When I first started in the brokerage business, I was an in-house lawyer at Prudential-Bache Securities (which then became known as Prudential Securities, which was then purchased by Wachovia Securities, which was then purchased by Wells Fargo Advisors) in charge of the firm’s collections. I had a number of “interesting” cases, one of which involved a firm customer named Robert Bialkin. (Mr. Bialkin passed away in 2000, according to his New York Times obit.)
Mr. Bialkin owed Prudential-Bache money. I remember meeting him in my office. I had information that led me to believe that my physical safety was at risk, so I had the head of the firm’s corporate security department stand outside my office (with his gun discreetly holstered under his suit jacket). My meeting with Mr. Bialkin was uneventful, but unproductive. He was not going to pay the firm the substantial sum he owed.

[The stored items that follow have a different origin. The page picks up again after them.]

According to DFT-PBEsol, SrCu2O2 (space group I4_1/amd) (at the lattice parameters of BaCu2O2) has a static dielectric constant of 26.8. According to DFT-PBEsol, Sc2Y2GaN5 (space group R-3m) (remark: doubtful) has a static dielectric constant of 65.2. At the DFT-PBEsol level, ordered Ba0.5Sr0.5O (space group P-6m2) (-1% [11-20] uniaxial strain) shows a static dielectric constant of 18.4. At the DFT-PBEsol level, LiNO3 (space group R-3c) (+1% [1-100] uniaxial strain) shows a static dielectric constant of 7.1. At the DFT-PBEsol level, Mg3Zn3S2Se4 (space group P3m1) shows a static dielectric constant of 8.5. At the N12 level, Li4UO5 (space group I4/m) (ε_biax = +0.75% in the (001) plane) shows a static dielectric constant of 16.8. According to DFT-PBEsol, beta-SiC (ε_biax = -1% in the (111) plane) has a static dielectric constant of 10.3. Experiment gives unstrained SiC (3C, F-43m) a static permittivity of 9.7 (300 K). According to DFT-PBEsol, ordered Hg0.4Mg0.6S0.8Se0.2 (space group I-4m2) (remark: doubtful) has a static dielectric constant of 10.9. According to DFT-PBEsol, β-BBO (BaB2O4) (+2% [0001] uniaxial strain, lateral dimensions fixed) has a static dielectric constant of 8.6. When unstrained BaB2O4 (β, R3c) is measured, the static permittivity is 8.1 (along c, constant stress). According to DFT-PBEsol, K2PbHfSe4 (space group P2/m) (remark: doubtful) has a static dielectric constant of 29.7. According to DFT-PBEsol, cubic BaZrO3 ((110) plane strained biaxially by -3%, remaining dimensions unchanged) has a static dielectric constant of 73.6. Experiment gives unstrained BaZrO3 (cubic perovskite, Pm-3m) a static permittivity of 43. According to DFT-PBEsol, TiSiO4 (space group Cmmm) (at the lattice parameters of GeSiO4) (remark: doubtful) has a static dielectric constant of 41.5. When Ti0.5Si0.5O2 (alloy) is measured, the static permittivity is 23 (sol-gel film calcined at 600 C, 0.5 kHz to 13 MHz, approximate).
Computed values

compound; symmetry; system; method; remark; result
Sc4PAsSb2; P2/m; neutral As interstitial, 32-atom cell; PBEsol; -; electronic density of states near the Fermi level (within about 0.4 eV) 0.336 states/eV per atom
ScV3O6; #146; -; r2SCAN; -; "volumetric mass density 4.655 g/cm³; mean nearest-neighbor separation 1.988 Å; lattice parameter a 5.093 Å; c 14.00 Å; average bond length from V to its 6 closest atoms 2.027 Å; average bond length from Sc to its 6 closest atoms 2.124 Å"
CsAlH2; Cmcm; (100) surface, 5.9 Å film; vdW-DF3-opt2; -; CBM depth below vacuum 1.79 eV
wurtzite-stannite Cu2CdSiS4; -; bismuth-on-sulfur substitution (site 1 of 3), 1-in-16 replacement; r2SCAN+D4; -; "total magnetization of the cell 1 μB; largest local spin magnetic moment μ_spin 0.191 μB"
Cr5S8; #12; oxygen-on-sulfur substitution (site 2 of 3), 1-in-16 replacement; r2SCAN; not the ground state; energy of substitution -1.65 eV
In3Ga2AlAs6; P1; S substituting for As (site 1 of 3), 1 in 18; HSE06; doubtful; energy of substitution 0.55 eV
MgZn6O7; #146; neutral vacancy on the oxygen sublattice (site 2 of 3), supercell of 28 atoms; LDA; -; "computed largest gap near EF 1.920 eV; computed electronic gap between occupied and empty levels 1.920 eV"
Ni3Cu2Ga; #12; -; PBEsol; -; volume 11.1 Å³ per atom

Calculated properties

| formula | symmetry | case | theory | surface energy [J m⁻²] |
|---|---|---|---|---|
| (001) Sc₂AlN₃ surface | C2/m | d_slab = 17.7 Å | DFT-r2SCAN | 2.17 |
| vanadium(IV) oxide(R) | - | (100) facet, d_slab = 9.2 Å | DFT-PBE | 0.46 |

DFT results

According to PET-MAD-S 1.6 (machine-learned potential), tetragonal MgAu<sub>5</sub>Zn<sub>2</sub> [I4/mmm] has a bulk modulus B<sub>0</sub> of 108 GPa.

At the PET-OMat-S (machine-learned potential) level, orthorhombic Ba<sub>2</sub>Sc<sub>2</sub>O<sub>5</sub> [Pbam] (at a pressure of 6 GPa) shows a V/N of 15.3 Å^3/atom.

formula & symmetry & method & RPA bulk modulus [GPa] \\
\hline
Hf4C3P & R-3m, rhombohedral & the RPA on the bulk modulus (on r2SCAN's orbitals) & 218 \\
beta-ZnB4O7 & - & the RPA on the bulk modulus (on r2SCAN's orbitals) & 243.1 \\
Ga2Ca2O5 & Ima2, orthorhombic & the RPA on the bulk modulus (on r2SCAN's orbitals) & 147 \\
Cu2ScSi2 & I4/mmm, tetragonal & the RPA on the bulk modulus (on r2SCAN's orbitals) & 125.5 \\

We started litigation in Boston in Federal Court. We were represented by Bingham, Dana & Gould (now known as Bingham McCutcheon). My direct testimony was submitted by affidavit, as was Mr. Bialkin’s if I recall correctly. Anyway, I became aware that Mr. Bialkin claimed that I had threatened him in my office. He said that I told him something along the lines of “I want my f—-ing money.” I am known to use the occasional profanity, but I recall specifically not using it when talking to Mr. Bialkin. Remember, I was concerned about my safety.
As I said, my direct testimony was by affidavit but I flew to Boston to be cross-examined in front of the jury. Mr. Bialkin’s lawyer asked me if I threatened his client. I told him no. He asked if I had used the profanity I described above. I told him I was certain I did not. He made the fatal mistake of asking me “why?” And I told him what I had learned about his client and that I was concerned about my physical safety. He objected to my testimony, but the jury had heard it. We won the trial.
Mr. Bialkin appealed. I recall the appeal and the briefing. I kind of wish I had it, because it would probably be entertaining reading, like a walk down memory lane. As I recall, one of the appellate issues was whether it was appropriate to allow my less-than-favorable testimony about the background I had developed on Mr. Bialkin and its effect on the jury. The First Circuit ruled here. Mr. Bialkin was unsuccessful. The court essentially said “Your lawyer asked the question. Just because you didn’t like the answer, doesn’t mean it should be stricken.” and upheld the jury’s verdict. That was 1992 (and I can’t remember what I had for lunch yesterday.)
The old saw “Don’t ask a question you don’t know the answer to” sometimes applies. In this case, it sure did.
That’s a nostalgic view of one lawyer from Jupiter, Palm Beach County, Florida. I’m a warm and toasty Marc Dobin.